Tinder bot ‘made men flirt with each other’

A bot on the dating app Tinder directed men to flirt with one another, in the belief they were communicating with a woman.

According to reports, a developer was able to manipulate Tinder’s application program interface (API) to create a bot that appeared to be a woman, but which would relay messages between men who had liked ‘her’ profile picture and initiated a conversation with it. “Tinder makes it surprisingly easy to bot their system,” the programmer, described as ‘Patrick’, told The Verge. “As long as you have a Facebook authentication token, you can behave as a robot as if you were a person.” He monitored the ensuing conversations and stepped in if it looked like the men were arranging to meet in real life.

Like many popular apps, Tinder has seen its private, internal API replicated and used by third parties to create bots. In many cases, these bots initiate automated chats (using generic, pre-typed responses) to lure users into engaging with paid products and services. Security firms such as Symantec have documented such issues for several years. One developer, Justin Long, built an application that constructed facial models based on those photos a user had previously ‘liked’ or ‘disliked’, and then automatically initiated conversations with those that fit the facial profile.

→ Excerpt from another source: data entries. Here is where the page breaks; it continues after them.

First-principles data

orthorhombic ordered Ta$_{0.5}$Nb$_{0.5}$C (space group Imma) / DFT-PBE / formation energy -0.6 eV/atom
Pb2GeSiO8 (space group Pmmm) / revPBE (remark: doubtful: it includes the strain energy of another functional's geometry) / formation energy -1.1 eV/atom
BaNbMnAs2 (space group I-4m2) / SevenNet-0 (machine-learned potential) / formation energy -0.6 eV/atom
tetragonal FeO$_{12}$Pb$_{4}$RuTa$_{2}$ (space group I4/mmm) / DFT-PBEsol / formation energy -1.8 eV/atom
triclinic ordered NbAs$_{0.75}$P$_{0.25}$ (space group P1), ordered P1 structure with 50% unlike-atom pairs / r²SCAN+D3(BJ)-ATM (remark: doubtful: it includes the strain energy of another functional's geometry) / formation energy -0.9 eV/atom
trigonal ordered In$_{0.5}$Al$_{0.5}$N (space group P3m1) / MACE-MPA-0 (machine-learned potential) / formation energy -0.6 eV/atom
Hf3TiSi4 (space group Cmmm) / AM05 / formation energy -0.6 eV/atom
trigonal BeCd$_{4}$Se$_{2}$Te$_{4}$Zn (space group P3m1) / DFT-PBE (remark: doubtful: it includes the strain energy of another functional's geometry) / formation energy -0.3 eV/atom
In2GaSb3 (space group P3m1) / PET-OMAD-S (machine-learned potential) / formation energy -0.1 eV/atom
tetragonal Co$_{3}$Fe$_{4}$Pt (space group P4/mmm) / r²SCAN+rVV10 (remark: doubtful: it includes the strain energy of another functional's geometry) / formation energy -0.2 eV/atom
rock-salt AlAs (space group Fm-3m) / LDA+SOC (remark: doubtful: it includes the strain energy of another functional's geometry) / formation energy -0.3 eV/atom; vs measured: AlAs (F-43m): formation enthalpy -27 kcal/mol
trigonal Sb$_{2}$SiZn (space group P3m1) / DFT (LDA) (remark: doubtful: it includes the strain energy of another functional's geometry) / formation energy 0.2 eV/atom
hexagonal AsClTa (space group P$\bar{6}$m2) / DFT-r2SCAN (remark: doubtful: it includes the strain energy of another functional's geometry) / formation energy -0.5 eV/atom
monoclinic F$_{12}$Fe$_{3}$K$_{2}$Sn (space group C2/m) / PBE+U / formation energy -2.8 eV/atom
CsKO (space group F-43m) / DFT-r2SCAN (remark: doubtful: it includes the strain energy of another functional's geometry) / formation energy -1.0 eV/atom
trigonal Cd$_{6}$SSe$_{3}$Te$_{2}$ (space group P3m1) / DFT-r2SCAN / formation energy -0.7 eV/atom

The bots pose a business risk to Tinder. If human users find themselves wasting time talking to bots, they are likely to lose interest in the app. In order to prevent either bots or humans from automatically ‘liking’ every image they come across, on 12 March the company announced an algorithm that limited the number of ‘likes’ a user can apply within a 12 hour period.  In a blog post, Tinder said this simple measure had led to what it called “a 52% decrease in spam bots”, which it said were one of its biggest user complaints. However, users who paid for Tinder Plus would have a higher cap on ‘likes’, it said.